We can deduce from that change that your internal model of the world changed to associate "buzz" with "food" so you experienced our experiment.

This isn't a definition I will defend because I don't think such definitions are that important in the first place.

Now I don't think a stone has internal model of the world, and even if it does - I don't see how can it change. But I cannot experimentally test it :)

> Experience = event that changes the model of the world you have in your brain

So if I don't have a brain, then I can't have experiences? What if we find aliens out there that don't have brains? Or computers? Are they a-experiential by nature of not having brains, or is it something deeper?

> Indeed, that's why putting meaningless arbitrarily defined touchy-feely words in physics is a bad idea

We're not talking strictly about physics, though. I doubt most physicist professors would not let you bring up questions like these in physics class because they are the subject of an entire field of philosophy. And while there is relevant science to our debate, there's a lot of "soft" arguments outside of the scientific worldview that you should at least read and consider. See Jackson's knowledge argument, Block's Chinese Brain, or Nagel's "what it's like to be a bat" arguments. They "touch" on the uncomfortable ubiquity of things that we "feel" to be outside of a purely scientific view of the world.

> We can deduce from that change that your internal model of the world changed to associate "buzz" with "food" so you experienced our experiment.

This is a bit off kilter. Do people with memory or learning disorders, then, not have "experiences" because they don't learn? What about those who are deaf? You're essentializing consciousness into "ability to learn by hearing and rationally deduction". Computers can take audio input and learn from it with very primitive machine learning models - does that mean that the computer is having experiences akin to our own human experiences?

My advice is to give philosophy its due course! Read up on the touchy-feely stuff because it can be profoundly interesting.

> We can deduce from that change that your internal model of the world changed to associate "buzz" with "food" so you experienced our experiment.

This is a giant leap to claim that they have a model and experience. You demonstrated that what they have is internal state, i.e. memory, which many machines have. That's what you proved, not that they experience anything.

I defined experience in such a way that only the existence of the model is required. And it's not hard to prove that they have a model of reality - simply ask them to predict what will happen. They don't even have to be right - any prediction about X means you have a model of X. It might be "everything is random" but it's still a model.

You're free to define experience differently but usually it devolves into defining unknown by unknown.

> You're free to define experience differently but usually it devolves into defining unknown by unknown.

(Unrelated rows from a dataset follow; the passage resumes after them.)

Ge 4.525 1.133 12.585
Ge 4.514 -7.245 12.721
Ge 2.837 5.356 13.973
Ge 2.626 -3.043 14.07
Se 1.875 3.309 14.634
Se 1.699 -5.11 14.737
S 1.688 -1.174 14.821
S 4.947 1.127 14.769
Se 5.01 5.044 14.838
Se 4.803 -3.297 14.941
S 8.062 -1.11 14.882
Ge 4.037 3.002 15.521
Ge 3.869 -5.369 15.635
Ge 2.061 7.233 16.919
S 4.341 3.019 17.72
S 4.141 -5.409 17.815
Se 4.305 -0.907 17.791
Se 7.418 0.907 17.798
Ge 3.395 1.165 18.483
S 6.932 -1.229 20.716

Cl in place of one S atom (ClGe16S15Se16, charge -1), relaxed in HSE06:
48
Lattice="5.0527 -8.4345 6.0115 5.0527 8.4345 6.0115 -2.3062 0 11.754" pbc="T T T"
Cl 1.493 1.557 3.46
Ge 4.412 -1.168 5.26
S 3.407 5.357 5.867
S 3.529 -3.049 6.045
Se 0.44 -0.786 5.968
Se 3.517 0.897 5.982
Ge 4.996 -7.307 7.074
Ge 3.864 5.389 8.026
Ge 3.914 -3.064 8.23
Se 2.928 3.339 8.778
Se 6.058 5.082 8.847
Se 3.135 -5.201 8.934
S -0.288 1.166 8.927
S 6.086 1.177 8.874
S 2.854 -1.26 8.955
Se 6.106 -3.192 9.122
Ge 5.122 3.045 9.596
Ge 5.249 -5.199 9.99
Ge 3.363 7.313 11.018
Ge 3.171 -1.2 11.161
Se 8.231 0.798 11.383
S 2.519 5.389 11.709
Se 5.409 -0.934 11.838
Se 2.292 0.887 11.842
S 5.446 3.023 11.795
S 2.228 -3.05 11.92
Se -1 -0.89 11.97
S 5.34 -5.234 12.187
Ge 4.536 1.14 12.539
Ge 4.479 -7.215 12.753
Ge 2.888 5.363 13.905
Ge 2.626 -3.068 14.111
Se 1.921 3.313 14.549
S 4.981 1.128 14.721
Se 1.673 -5.114 14.779
S 1.682 -1.185 14.841
S 8.076 -1.122 14.827
Se 5.061 5.035 14.776
Se 4.774 -3.329 15.032
Ge 4.068 3.005 15.458
Ge 3.818 -5.405 15.769
Ge 2.062 7.259 16.875
Se 4.331 -0.895 17.75
Se 7.42 0.91 17.741
S 4.351 3.036 17.66
S 4.053 -5.534 17.901
Ge 3.431 1.178 18.45
S 6.955 -1.261 20.65

As in place of one Ge atom (AsGe15S16Se16, charge -1), relaxed in r2SCAN+rVV10:
48
Lattice="5.0527 -8.4345 6.0115 5.0527 8.4345 6.0115 -2.3062 0 11.754" pbc="T T T"
S 1.485 1.291 3.203
Ge 4.393 -1.165 5.238
Se 3.472 0.94 5.876
S 3.449 5.402 5.888
S 3.534 -3.066 6.033
Se 0.445 -0.848 6.015
As 5.177 -7.216 7.165
Ge 3.873 5.415 8.07
Ge 3.982 -3.099 8.229
Se 2.916 3.347 8.786
Se 3.199 -5.243 8.887
S 2.895 -1.279 8.934
S 6.05 1.151 8.92
Se 6.06 5.095 8.948
S -0.249 1.147 8.965
Se 6.166 -3.242 9.133
Ge 5.103 3.034 9.655
Ge 5.403 -5.395 9.885
Ge 3.348 7.33 11.061
Ge 3.188 -1.234 11.15
Ge 9.366 -1.078 11.16
Se 8.214 0.91 11.409
S 2.446 5.415 11.744
Se 2.293 0.865 11.821
S 2.231 -3.104 11.885
Se 5.411 -0.971 11.916
S 5.406 3.045 11.864
S 5.463 -5.284 12.118
Se -1.014 -0.776 12.077
Ge 4.526 1.126 12.59
Ge 4.55 -7.217 12.76
Ge 2.844 5.39 13.952
Ge 2.596 -3.118 14.095
Se 1.851 3.343 14.618
Se 1.629 -5.175 14.794
S 1.682 -1.208 14.802
S 4.931 1.121 14.787
Se 5.034 5.063 14.824
S 8.089 -1.077 14.85
Se 4.752 -3.38 15.057
Ge 4.027 3.025 15.511
Ge 3.783 -5.456 15.774
S 4.326 3.063 17.72
Se 4.302 -0.881 17.783
Se 7.448 0.953 17.79
S 4.116 -5.509 17.955
Ge 3.365 1.194 18.483
S 6.964 -1.177 20.679

As in place of one Ge atom (AsGe15S16Se16, atomic moments summing to 0.7 μB), relaxed in r2SCAN+rVV10:
48
Lattice="5.0527 -8.4345 6.0115 5.0527 8.4345 6.0115 -2.3062 0 11.754" pbc="T T T"
S 1.258 1.256 3.057
Se 0.446 -0.892 5.939
Se 3.478 0.9 5.934
S 3.495 5.348 5.939
S 3.523 -3.078 5.991
As 5.428 -7.168 6.942
Ge 3.853 5.397 8.139
Ge 3.9 -3.07 8.19
Se 2.91 3.33 8.85
Se 3.059 -5.194 8.863
S 2.883 -1.221 8.912
S -0.16 1.142 8.88
S 6.037 1.163 8.954
Se 6.052 5.116 8.998
Se 6.097 -3.264 9.073
Ge 5.11 3.048 9.697
Ge 5.242 -5.36 9.804
Ge 3.228 -1.188 11.116
Ge 3.303 7.287 11.083
Ge 9.354 -1.142 11.212
Se 8.207 0.85 11.71
Se 2.322 0.894 11.825
S 2.385 5.394 11.815
S 2.294 -3.068 11.864
Se 5.447 -0.923 11.924
Se -0.92 -0.784 11.941
S 5.44 3.063 11.902
S 5.491 -5.344 12.014
Ge 4.536 1.16 12.633
Ge 4.568 -7.263 12.683
Ge 2.746 5.4 14.019
Ge 2.671 -3.067 14.065
Se 1.74 -5.145 14.75
Se 1.805 3.327 14.691
S 1.736 -1.181 14.795
S 4.933 1.159 14.829
Se 4.863 -3.328 14.949
S 8.016 -1.123 14.884
Se 4.936 5.124 14.896
Ge 3.931 -5.417 15.623
Ge 3.996 3.045 15.563
Ge 2.105 -1.176 16.994
S 4.289 -5.424 17.827
Se 4.312 -0.898 17.811
Se 7.43 0.922 17.816
S 4.32 3.058 17.769
Ge 3.382 1.177 18.508
S 6.842 -1.158 20.747

As in place of one Ge atom (AsGe31S32Se32, charge +1), relaxed in r2SCAN+rVV10:
96
Lattice="2.3062 8.4345 -11.754 -2.3062 8.4345 11.754 12.4117 8.4345 0.2689" pbc="T T T"
S 3.297 9.567 -8.84
Se 6.375 11.731 -8.772
Se 9.495 13.56 -8.596
S 12.536 15.693 -8.591
Ge 2.354 11.507 -8.065
Ge 8.577 11.476 -7.91
Ge 6.711 15.696 -6.519
Ge 12.901 15.702 -6.386
S 2.776 11.453 -5.885
Se 2.701 7.533 -5.823
Se 5.786 9.338 -5.829
S 5.777 13.809 -5.787
S 8.925 11.485 -5.706
S 11.989 13.806 -5.652
Se 8.911 15.948 -5.658
Se 11.984 17.789 -5.704
Ge 1.772 9.605 -5.117
Ge 7.991 9.599 -4.977
Ge 6.133 13.818 -3.586
Ge 12.321 13.817 -3.449
S 2.153 9.638 -2.921
Se 5.206 11.739 -2.888
Se 2.102 5.103 -2.805
S 5.188 7.26 -2.849
S 8.324 9.585 -2.769
Se 11.394 11.708 -2.808
Se 2.084 13.614 -2.819
S 5.207 15.707 -2.846
S 8.354 18.026 -2.77
Se 11.392 20.175 -2.757
Se 8.333 13.562 -2.72
S 11.398 15.704 -2.727
Ge 1.174 2.998 -2.254
Ge 1.18 11.496 -2.159
Ge 7.405 11.481 -2.036
Ge 7.416 19.909 -2.037
Ge 5.557 7.262 -0.652
Ge 5.568 15.696 -0.646
Ge 11.767 15.696 -0.526
Ge 11.688 24.08 -0.541
S 1.509 3.003 0.008
Se 4.628 9.338 0.048
S 1.56 11.477 0.034
Se 1.525 15.948 0.015
Se 4.647 17.78 0.042
S 4.645 5.369 0.095
Se 1.555 7.506 0.067
S 4.601 13.826 0.093
Se 7.763 7.527 0.229
Se 10.809 9.333 0.204
S 7.783 11.476 0.166
S 10.83 13.801 0.193
Se 7.766 15.954 0.212
Se 10.841 17.769 0.171
S 7.777 19.922 0.166
S 10.806 22.211 0.235
As 0.61 1.14 0.745
Ge 0.63 9.585 0.763
Ge 6.822 9.606 0.913
Ge 6.852 18.036 0.908
Ge 4.99 5.385 2.301
Ge 4.98 13.821 2.296
Ge 11.188 13.811 2.389
Ge 11.17 22.236 2.451
Se 0.994 5.114 2.963
S 4.044 7.264 3.031
S 0.997 9.584 2.963
Se 4.058 11.737 2.98
Se 0.962 13.564 3.024
S 4.054 15.709 3.035
S 7.188 9.603 3.111
Se 10.274 11.707 3.077
S 10.259 15.682 3.149
S 7.201 18.023 3.11
Se 10.264 20.147 3.116
Se 7.179 13.569 3.157
Ge 0.06 11.465 3.698
Ge 6.254 11.488 3.851
Ge 4.405 15.691 5.239
Ge 10.625 15.672 5.353
Se 0.417 7.498 5.934
Se 3.485 9.346 5.918
S 0.421 11.477 5.9
S 3.464 13.807 5.966
Se 9.702 17.755 6.034
S 6.615 11.488 6.051
S 9.681 13.791 6.093
Se 6.607 15.95 6.093
Ge -0.504 9.579 6.606
Ge 5.684 9.598 6.782
Ge 3.82 13.809 8.168
Ge 10 13.818 8.296
S -0.158 9.563 8.822
Se 2.907 11.722 8.859
Se 6.019 13.565 9.03
S 9.043 15.709 9.03

As in place of one Ge atom (AsGe15S16Se16, charge +1), relaxed in HSE06:
48
Lattice="5.0527 -8.4345 6.0115 5.0527 8.4345 6.0115 -2.3062 0 11.754" pbc="T T T"
S 0.992 1.14 2.88
Ge 4.335 7.198 5.219
Se 0.432 -0.886 5.848
S 3.494 -3.043 5.975
Se 3.495 0.883 5.967
S 3.491 5.333 6.013
As 5.664 -7.297 6.742
Ge 5.68 1.17 6.812
Ge 3.855 -3.038 8.161
Ge 3.831 5.375 8.22
S -0.129 1.148 8.778
Se 2.924 -5.103 8.861
S 2.958 -1.167 8.94
Se 2.92 3.313 8.907
Se 6.061 -3.356 8.959
S 6.05 1.182 9.005
Se 6.019 5.121 9.06
Ge 5.105 -5.373 9.68
Ge 5.109 3.047 9.748
Ge 3.333 -1.155 11.128
Ge 3.263 7.26 11.111
Se -0.78 -0.879 11.717
S 5.534 -5.427 11.848
Se 2.372 0.892 11.823
S 2.413 -3.031 11.875
S 5.479 3.066 11.941
S 2.371 5.382 11.888
Se 5.504 -0.85 12.019
Se 8.516 0.851 12.011
Ge 4.561 -7.281 12.592
Ge 4.542 1.206 12.696
Ge 2.707 -3.023 14.076
Ge 2.67 5.411 14.082
Se 1.744 -5.107 14.685
S 1.775 -1.159 14.813
Se 1.753 3.341 14.754
S 7.905 -1.202 14.939
S 4.897 1.234 14.886
Se 4.878 -3.367 14.96
Se 4.824 5.191 15.03
Ge 3.92 -5.448 15.487
Ge 3.927 3.078 15.643
Ge 2.123 -1.165 17.009
S 4.232 -5.455 17.737
Se 7.407 0.889 17.828
S 4.285 3.052 17.829
Se 4.305 -0.885 17.856
S 6.723 -1.166 20.812

As in place of one Ge atom (AsGe15S16Se16, atomic moments summing to 0.6 μB), relaxed in HSE06:
48
Lattice="5.0527 -8.4345 6.0115 5.0527 8.4345 6.0115 -2.3062 0 11.754" pbc="T T T"
S 1.245 1.279 3.026
Se 0.444 -0.873 5.933
Se 3.485 0.883 5.935
S 3.537 -3.063 6.02
S 3.503 5.364 5.965
As 5.426 -7.161 6.924
Ge 3.904 -3.071 8.211
Ge 3.86 5.403 8.155
Se 2.911 3.35 8.848
Se 3.055 -5.186 8.86
S 2.891 -1.237 8.942
S -0.167 1.156 8.854
S 6.036 1.171 8.937
Se 6.045 5.1 8.997
Se 6.093 -3.272 9.072
Ge 5.1 3.042 9.676
Ge 5.228 -5.358 9.783
Ge 3.235 -1.193 11.137
Ge 3.312 7.284 11.096
Ge 9.364 -1.142 11.231
Se 8.224 0.842 11.71
Se 2.321 0.877 11.83
S 2.4 5.406 11.839
S 2.297 -3.055 11.893
Se 5.444 -0.907 11.915
Se -0.923 -0.758 11.941
S 5.432 3.039 11.871
S 5.48 -5.36 11.983
Ge 4.526 1.158 12.619
Ge 4.559 -7.261 12.667
Ge 2.757 5.4 14.035
Ge 2.674 -3.063 14.083
Se 1.81 3.338 14.69
Se 1.744 -5.132 14.756
S 1.737 -1.194 14.821
S 4.922 1.178 14.805
Se 4.855 -3.348 14.944
S 8.019 -1.134 14.908
Se 4.939 5.107 14.887
Ge 3.923 -5.423 15.609
Ge 3.988 3.046 15.551
Ge 2.117 -1.179 17.009
S 4.308 3.043 17.748
S 4.284 -5.439 17.803
Se 4.314 -0.881 17.812
Se 7.433 0.907 17.812
Ge 3.376 1.179 18.499
S 6.852 -1.178 20.776

As in place of one Ge atom (AsGe15S16Se16, charge -1), relaxed in HSE06:
48
Lattice="5.0527 -8.4345 6.0115 5.0527 8.4345 6.0115 -2.3062 0 11.754" pbc="T T T"
S 1.475 1.323 3.169
Ge 4.405 -1.169 5.252
Se 3.478 0.921 5.881
S 3.47 5.413 5.915
Se 0.444 -0.834 6.013
S 3.556 -3.05 6.064
As 5.171 -7.207 7.139
Ge 3.875 5.423 8.089
Ge 3.984 -3.108 8.254
Se 2.913 3.369 8.79
Se 3.193 -5.239 8.896
S -0.259 1.157 8.927
S 6.035 1.164 8.9
Se 6.052 5.084 8.941
S 2.907 -1.298 8.968
Se 6.161 -3.247 9.139
Ge 5.092 3.035 9.635
Ge 5.388 -5.392 9.862
Ge 3.357 7.325 11.075
Ge 3.201 -1.235 11.172
Ge 9.365 -1.076 11.176
Se 8.219 0.899 11.398
Se 2.296 0.848 11.838
S 5.398 3.022 11.833
S 2.469 5.421 11.772
S 2.243 -3.086 11.923
Se 5.419 -0.95 11.903
S 5.44 -5.293 12.087
Se -1.034 -0.761 12.091
Ge 4.52 1.125 12.579
Ge 4.539 -7.216 12.734
Ge 2.854 5.389 13.97
Ge 2.606 -3.107 14.121
Se 1.862 3.345 14.613
Se 1.64 -5.155 14.794
S 1.685 -1.212 14.826
S 4.926 1.137 14.766
Se 5.037 5.042 14.809
S 8.089 -1.089 14.877
Se 4.751 -3.397 15.055
Ge 4.023 3.023 15.498
Ge 3.78 -5.463 15.752
S 4.313 3.043 17.7
Se 4.306 -0.866 17.777
Se 7.444 0.933 17.788
S 4.102 -5.517 17.924
Ge 3.359 1.19 18.47
S 6.971 -1.196 20.705

P in place of one Ge atom (Ge15PS16Se16, charge -1), loosely relaxed in r2SCAN+rVV10:
48
Lattice="5.0527 -8.4345 6.0115 5.0527 8.4345 6.0115 -2.3062 0 11.754" pbc="T T T"
S 1.461 1.289 3.037
Se 3.46 0.933 5.852
S 3.479 5.452 5.899
S 3.549 -3.064 6.016
Se 0.45 -0.845 5.964
Ge 5.655 1.211 6.729
P 5.316 -7.187 7.147
Ge 3.868 5.44 8.086
Ge 3.974 -3.095 8.215
Se 3.18 -5.245 8.833
Se 2.924 3.36 8.785
S 2.912 -1.265 8.931
S -0.225 1.14 8.943
S 6.059 1.174 8.918
Se 6.057 5.127 8.966
Se 6.16 -3.248 9.119
Ge 5.11 3.054 9.658
Ge 5.368 -5.402 9.82
Ge 3.219 -1.225 11.147
Ge 3.326 7.336 11.067
Ge 9.351 -0.999 11.192
Se 8.238 0.993 11.421
Se 2.315 0.871 11.819
S 2.423 5.431 11.776
S 2.268 -3.102 11.876
Se 5.439 -0.947 11.918
S 5.404 3.076 11.867
S 5.512 -5.322 12.052
Se -1.019 -0.683 12.136
Ge 4.546 1.148 12.591
Ge 4.564 -7.225 12.736
Ge 2.828 5.421 13.984
Ge 2.613 -3.128 14.092
Se 1.853 3.359 14.637
Se 1.626 -5.181 14.794
S 1.714 -1.206 14.786
S 4.941 1.142 14.791
Se 5.026 5.091 14.838
S 8.052 -1.073 14.865
Se 4.761 -3.412 15.069
Ge 4.032 3.044 15.516
Ge 3.775 -5.487 15.767
Ge 2.1 -1.162 16.979
S 4.319 3.077 17.725
Se 4.304 -0.861 17.791
Se 7.447 0.968 17.803
S 4.122 -5.571 17.965
S 6.951 -1.142 20.71

P in place of one Ge atom (Ge15PS16Se16, atomic moments summing to 0.6 μB), relaxed in r2SCAN+rVV10:
48
Lattice="5.0527 -8.4345 6.0115 5.0527 8.4345 6.0115 -2.3062 0 11.754" pbc="T T T"
S 1.264 1.249 2.912
Se 0.448 -0.877 5.895
Se 3.483 0.913 5.927
S 3.514 5.399 5.949
S 3.515 -3.066 5.985
P 5.533 -7.209 6.929
Ge 3.889 -3.063 8.185
Ge 3.848 5.417 8.154
Se 3.034 -5.184 8.843
Se 2.916 3.341 8.849
S 2.894 -1.209 8.922
S -0.168 1.144 8.863
Se 6.095 -3.27 9.041
S 6.051 1.172 8.962
Se 6.046 5.137 9.014
Ge 5.232 -5.373 9.733
Ge 5.115 3.056 9.698
Ge 3.249 -1.184 11.128
Ge 3.287 7.303 11.085
Ge 9.379 -1.087 11.237
Se 8.354 0.952 11.741
Se 2.341 0.902 11.823
S 2.373 5.415 11.835
S 5.54 -5.372 11.942
S 2.313 -3.069 11.872
Se 5.464 -0.923 11.932
S 5.449 3.071 11.901
Se -0.883 -0.715 11.991
Ge 4.557 1.163 12.631
Ge 4.577 -7.255 12.659
Ge 2.746 5.424 14.039
Ge 2.656 -3.069 14.078
Se 1.69 -5.144 14.742
Se 1.806 3.347 14.705
S 1.737 -1.175 14.798
S 4.928 1.169 14.833
S 7.983 -1.116 14.892
Se 4.941 5.141 14.904
Se 4.827 -3.375 15.002
Ge 3.862 -5.461 15.632
Ge 4 3.059 15.568
Ge 2.106 -1.165 16.997
Se 4.314 -0.888 17.814
Se 7.429 0.946 17.814
S 4.325 3.066 17.773
S 4.205 -5.53 17.866
Ge 3.385 1.187 18.515
S 6.85 -1.132 20.774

Many philosophers would suggest that we don't bother "defining" anything at all, strictly because of the tendency for things to devolve into a semantic death-trap. So instead, we just kind of take it for granted that everyone knows what an experience is, at a base level. For instance, it was an Experience to see Jimi Hendrix. However, I definitely have not had that particular experience. There are experiences I could have, such as the experience of going on a roller coaster, or going into space, and ones that I could not have, such as the experience that an anglerfish has when it eats. The question at hand is whether or not these experiences have anything to do with each other, whether there's a "Grand Unified Theory" of experience and consciousness that allows us to make mutual sense of these disparate experiences, or whether there's some limit to what things might constitute an experiment - e.g. the experience of being a rock thrown through a window.

> Experience = event that changes the model of the world you have in your brain.

This is not what philosophers of mind are interested in. You're free to define experience differently, but you're not participating in the same conversation if you do.